President-elect Barack Obama’s top economic adviser, Larry Summers, has penned a second letter to Congressional leaders in a continued attempt to calm concerns on Capitol Hill about releasing additional funds from last year’s financial sector bailout.

“This program must promote the stability of the financial system and increase lending, preserve home ownership, promote jobs and economic recovery, safeguard taxpayer interests, and have the maximum degree of accountability and transparency possible,” Summers wrote in a letter to Senate Majority Leader Harry Reid (D-Nev.).

Summers’s letter is his second to Congressional leaders on the Troubled Assets Relief Program.

Members of both parties have strongly criticized the Bush administration for not properly managing the first half of the bailout money, and critics also have claimed that the entire program, swiftly passed through both chambers in October to rescue the financial markets, does not include strong enough oversight provisions.

Summers outlines oversight measures, including posting investment decisions on the Treasury Department’s Web site, reporting lending activity on a quarterly basis and limiting executive compensation packages at firms receiving government funds to stock only.

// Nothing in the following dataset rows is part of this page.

When Na4I3Br in Cmcm is calculated with DFT-PBE, the formation enthalpy is -1.34 eV per atom.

TlAgFeBr₄ (I4̄, no. 82) / r2SCAN+U+rVV10 / energy of formation: -0.65 eV per atom
C₇H₆ClN₅Zn (Cc, no. 9) / r2SCAN+rVV10 / energy of formation: -0.09 eV per atom
Cu2Ge (P-62m) / r²SCAN / energy of formation: 0.12 eV per atom
PbTiTaO6 (P-31c) / r²SCAN / energy of formation: -2.58 eV per atom
Pd₂ZnSi₂ (C2/m, no. 12) / r²SCAN / energy of formation: -0.36 eV per atom
Rb3TbY2S6 (C2/m) / r2SCAN+rVV10 / energy of formation: -2.18 eV per atom
Sc₄TiGa₅ (P4/mmm, no. 123) / r²SCAN / energy of formation: -0.58 eV per atom
Y₂FeIrO₇ (Imma, no. 74) / r2SCAN+U / energy of formation: -2.52 eV per atom
CsAgIn₂Cl₈ (R3̄, no. 148) / r2SCAN+rVV10 / energy of formation: -1.46 eV per atom
K₂GeCl₄F₂ (C2/m, no. 12) / r²SCAN / energy of formation: -2.05 eV per atom
La₃SeS₃ (R3̄, no. 148) / r2SCAN+rVV10 / energy of formation: -2.41 eV per atom
MgRh₃Ga₂ (P4/mmm, no. 123) / r²SCAN / energy of formation: -0.74 eV per atom
C₈H₂I₃NO₄Pb (P3₁, no. 144) / r2SCAN+rVV10 / energy of formation: -0.33 eV per atom
Cs₂K₂OCl₂ (I4/mmm, no. 139) / r2SCAN+rVV10 / energy of formation: -1.85 eV per atom
Sr₂Al₇Sn (P4̄m2, no. 115) / r²SCAN / energy of formation: -0.24 eV per atom
CsLiPuTe3 (Cmcm) / r2SCAN+rVV10 / energy of formation: -1.25 eV per atom
TlCoIrCl₆ (C2, no. 5) / r2SCAN+U+rVV10 / energy of formation: -0.89 eV per atom
La₃Ga₄Al₄ (Immm, no. 71) / r²SCAN / energy of formation: -0.65 eV per atom
Ag₅In (P6̄2m, no. 189) / r²SCAN / energy of formation: -0.04 eV per atom
TiFeNi₂ (P4/mmm, no. 123) / r²SCAN / energy of formation: -0.30 eV per atom
Rb₂CrCl₅ (P4/mmm, no. 123) / r2SCAN+U+rVV10 / energy of formation: -1.86 eV per atom
Zr₂Se₂BrCl (Pmm2, no. 25) / r2SCAN+rVV10 / energy of formation: -1.71 eV per atom
HfTa₂ (P6₃/mmc, no. 194) / r²SCAN / energy of formation: 0.06 eV per atom
Ba₃AlGe₃ (Imm2, no. 44) / r²SCAN / energy of formation: -0.64 eV per atom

CaGaBSnO6 in R3 by DFT-PBEsol → enthalpy of formation -2.2 eV/atom
Mg8Au3Bi2 in Cmmm, (010) surface, 7.3 Å film by DFT (r2SCAN) → work function φ 4.3 eV
Ba6Au2Al in Fmmm by DFT-PBEsol → bulk modulus B 18 GPa
Ga4Al2NP5 in P3m1, neutral Ga interstitial, 36-atom cell by hybrid DFT (HSE06) → calculated maximum gap around the Fermi energy 0.863 eV, calculated gap between the highest occupied and lowest unoccupied levels 0.000 eV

First-principles data

Formula  Space group  Functional  Atomic volume [A^3/atom]
Ga5As4  I-4m2  r2SCAN+rVV10  22.7
Cs4AsF3  Cmcm  r2SCAN+rVV10  29.2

We ran LDA on trigonal V₃S₂Te₄ in P3m1 (spins ferromagnetic) and found that its density of states within about 0.4 eV of the Fermi energy is 0.876 states/eV per atom, its spin polarization around the Fermi energy is -6.93 % and its largest local spin magnetic moment μ_spin is 0.552 μ_B.

We ran HSE06 on trigonal TiTeSe in P3̄m1 and found that its density of states within about 0.4 eV of the Fermi energy is 0.270 states/eV per atom.

When orthorhombic Hf₂ZrGeSe₈ in Cmmm is calculated with rSCAN, the density of states within about 0.4 eV of the Fermi energy is 0.380 states/eV per atom.

When orthorhombic Ti₂CrCoPt₂Al₂ in F222 is calculated with PBEsol, the density of states within about 0.4 eV of the Fermi energy is 0.613 states/eV per atom, the spin polarization around the Fermi energy is 0.59 %, the largest local spin magnetic moment μ_spin is 0.694 μ_B and the energy relative to the P4̄m2 ordering is 46.77 meV/atom.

DFT results

r2SCAN+U predicts that monoclinic Fe₄O₅ (C2/m) has a net spin moment of 0.0 μ_B/atom.

a learned potential, harmonic, on a structure that the potential relaxed and DFT didn't predicts that tetragonal K₂CdSiS₄ (I4̄2m) has a lowest Γ-point optical phonon frequency from a machine-learned potential (negative if imaginary) of 80 1/cm, a highest zone-centre mode wavenumber from an ML force field neglecting LO/TO splitting of 510 1/cm, a phonon ω_min over cell-doubling q (ML potential, < 0 if imaginary) of 34 1/cm, an imaginary soft-mode frequency from an ML potential (most negative value, 0 if none) of 0 1/cm, a maximum phonon frequency (machine-learning potential) of 556 1/cm and an average vibrational frequency calculated with a machine-learned force field of 213 1/cm.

Mortgage foreclosure mitigation and small-business protection are priorities also listed in the letter.

“With these safeguards, it should be possible to improve the effectiveness of our financial stabilization efforts,” Summers wrote, stressing “urgency to stabilize and repair the financial system.”

Senate Democratic leaders are rallying Members to ensure the release of the funds. A Republican proposal would block the release of $350 billion in bailout funds for the struggling financial markets.